Now back home and like any Sunday morning I plan to go to one of the coffee shops (I am rotating between the coffee shops in Haifa, well, to be exact, those who have free parking nearby) to work on revisions to the draft of chapter four of the "Event Processing in Action" book.



From time to time I'll blog about giving some footnote from behind the scenes of the book-being-written. Today I'll blog about several issues: scope, language and exercises.

Scope: The idea is to focus about teaching the event processing concepts step-by-step using a use case which will accompany the book throughout, so the question is -- what is the scope of event processing. We define this scope by defining the "event processing network", and thus the question, that I started discussing in my precious posting is -- whether pre-processing and post-processing to the event processing network is part of the event processing network. While we have a chapter that is dedicated to event producers (and pre-processing) and another chapter that is dedicated to event consumers (and post-processing), the scope of what we discuss as part of the specification of the event processing part do not include what is done by the producers and consumers, whose projection on the EPN is the events they produce and consume. However, there is a case in which a consumer is also a producer, and this is important since there is a possible causality relationship between the event it consumes and consumer and event it produces. As an example: the use case is talking about "fast flower delivery" and one of its functions is choosing the driver that will get the delivery among the drivers that has issued a bid. Some of the stored prefer automatic assignment by the system, and some want to get the bids and do the assignment on their own. The automatic assignment is definitely an EPA (Event Processing Action), since this is a software that performs some operation on events, however the manual assignment can be either manual, or the store is using some external software to do it, however, this is not really part of the EPN, thus it is not modelled by the system.

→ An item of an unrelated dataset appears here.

Simulation summary

Calculations on Ta4FeC2 [Cmcm] with r2SCAN yield a states at the Fermi level per eV per atom of its element (Ta 5d) of 0.42, a states at the Fermi level per eV per atom of its element (Fe 3d) of 0.86 and a states at the Fermi level per eV per atom of its element (C 2p) of 0.092. Calculations on CaRh2 [Fd-3m] with r2SCAN yield a states at the Fermi level per eV per atom of its element (Ca 3d) of 0.12 and a states at the Fermi level per eV per atom of its element (Rh 4d) of 1.54. Calculations on La₂Ru₁₂P₇ [P6̄, No. 174] with r2SCAN yield a states at the Fermi level per eV per atom of its element (La 5d) of 0.34, a states at the Fermi level per eV per atom of its element (La 4f) of 0.073, a states at the Fermi level per eV per atom of its element (Ru 4d) of 0.53 and a states at the Fermi level per eV per atom of its element (P 3p) of 0.14. With r2SCAN, we obtain for Zr6PdP2 [P-62m] a states at the Fermi level per eV per atom of its element (Zr 4d) of 0.88, a states at the Fermi level per eV per atom of its element (Pd 4d) of 0.19 and a states at the Fermi level per eV per atom of its element (P 3p) of 0.10. Calculations on La₄Zn₂Al [R3̄m, No. 166] with r2SCAN yield a states at the Fermi level per eV per atom of its element (La 5d) of 1.02, a states at the Fermi level per eV per atom of its element (La 4f) of 0.084, a states at the Fermi level per eV per atom of its element (Zn 3d) of 0.014 and a states at the Fermi level per eV per atom of its element (Al 3p) of 0.17. With r2SCAN, we obtain for LiRh2Ga [Fm-3m] a states at the Fermi level per eV per atom of its element (Rh 4d) of 0.73, a states at the Fermi level per eV per atom of its element (Ga 4s) of 0.070 and a states at the Fermi level per eV per atom of its element (Ga 4p) of 0.33. With r2SCAN, we obtain for Mn₃Au₇ [C2/m, No. 12] a states at the Fermi level per eV per atom of its element (Mn 3d) of 0.32 and a states at the Fermi level per eV per atom of its element (Au 5d) of 0.089. With r2SCAN+U, we obtain for Li₄FeO(PO₄)₂ [C2/m, No. 12] a states at the Fermi level per eV per atom of its element (Fe 3d) of 0.29, a states at the Fermi level per eV per atom of its element (P 3p) of 0.001 and a states at the Fermi level per eV per atom of its element (O 2p) of 0.16. Calculations on Sc₄C [P3̄m1, No. 164] with r2SCAN yield a states at the Fermi level per eV per atom of its element (Sc 3d) of 0.65 and a states at the Fermi level per eV per atom of its element (C 2p) of 0.019. With r2SCAN, we obtain for CaCuAgSi2 [I-4m2] a states at the Fermi level per eV per atom of its element (Ca 3d) of 0.22, a states at the Fermi level per eV per atom of its element (Cu 3d) of 0.11, a states at the Fermi level per eV per atom of its element (Ag 4d) of 0.074 and a states at the Fermi level per eV per atom of its element (Si 3p) of 0.35. Calculations on Nd₃Co₄Sn₁₃ [Pm3̄n, No. 223] with r2SCAN yield a states at the Fermi level per eV per atom of its element (Nd 5d) of 0.40, a states at the Fermi level per eV per atom of its element (Co 3d) of 0.47, a states at the Fermi level per eV per atom of its element (Sn 5s) of 0.041 and a states at the Fermi level per eV per atom of its element (Sn 5p) of 0.24. Calculations on CaYNiS₃ [Cmcm, No. 63] with r2SCAN yield a states at the Fermi level per eV per atom of its element (Ca 3d) of 0.036, a states at the Fermi level per eV per atom of its element (Y 4d) of 0.15, a states at the Fermi level per eV per atom of its element (Ni 3d) of 1.33 and a states at the Fermi level per eV per atom of its element (S 3p) of 0.13. Calculations on Sc3Ni2Ir [P-3m1] with r2SCAN yield a states at the Fermi level per eV per atom of its element (Sc 3d) of 0.42, a states at the Fermi level per eV per atom of its element (Ni 3d) of 0.52 and a states at the Fermi level per eV per atom of its element (Ir 5d) of 0.27. Calculations on NbCoNiGa [F4̄3m, No. 216] with r2SCAN yield a states at the Fermi level per eV per atom of its element (Nb 4d) of 0.67, a states at the Fermi level per eV per atom of its element (Co 3d) of 0.47, a states at the Fermi level per eV per atom of its element (Ni 3d) of 0.74, a states at the Fermi level per eV per atom of its element (Ga 4s) of 0.008 and a states at the Fermi level per eV per atom of its element (Ga 4p) of 0.10. Calculations on Sr₂Ag₂BiAs [P6̄m2, No. 187] with r2SCAN+rVV10 yield a states at the Fermi level per eV per atom of its element (Sr 4d) of 0.005, a states at the Fermi level per eV per atom of its element (Ag 4d) of 0.004, a states at the Fermi level per eV per atom of its element (Bi 6s) of 0.00, a states at the Fermi level per eV per atom of its element (Bi 6p) of 0.035, a states at the Fermi level per eV per atom of its element (As 4s) of 0.008 and a states at the Fermi level per eV per atom of its element (As 4p) of 0.016. With r2SCAN, we obtain for CaPt₆B₄ [P3̄m1, No. 164] a states at the Fermi level per eV per atom of its element (Ca 3d) of 0.052, a states at the Fermi level per eV per atom of its element (Pt 5d) of 0.26 and a states at the Fermi level per eV per atom of its element (B 2p) of 0.27.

We are of course interested to trace the assignment to the bid which is the input to the store. This is also a good example to show that the same event type can include both raw events (the manual assignment are raw events from the EPN POV) and derived events (the automatic assignment).

Language: We decided neither to use any single language to explain the concepts, nor to invent a new language. However, we believe that just a theoretical discussion will not be enough. What we have decided to do is to take a "building block" approach, in which the different parts of the systems (event types, event processing agents etc..) are specified using "definition elements" which are platform independent concepts, or in other words, meta language. In each section we'll provide the full part of the application using this meta language, in order to connect it to the "ground", we'll also make samples of these definitions using variety of languages in various style. Thus, chapter 4 that I am writing now talks about defining the event schema. We define the schema using our "event type" building block, and will also show definitions in various schema languages (XML, positional relational-schema-like etc..), the same will go for all types of event processing agents. We intend to ask owners of existing languages (from those who will agree to get their languages analyzed by the EPTS event processing languages analysis -- taking on another hat) to provide language definition of our use case, and will check the possibility of posting them all.

Last but not least are the exercises, as we want the book to be a textbook for academic course on event processing, as one of its targets, we have decided to put exercises at the end of each chapter for the benefit of the students and instructors (we also plan to provide slides in the future), one of the questions we agreed with the publisher to ask the reviewers (there is a formal review for each 1/3 of the book) is whether this is the right way or it can make other readers uncomfortable. The options are now: leave as is (exercises at the end of each chapter, make all exercises as appendix or remove them completely from the book, and have them available on a website).

That's all for now -- more footnotes - later.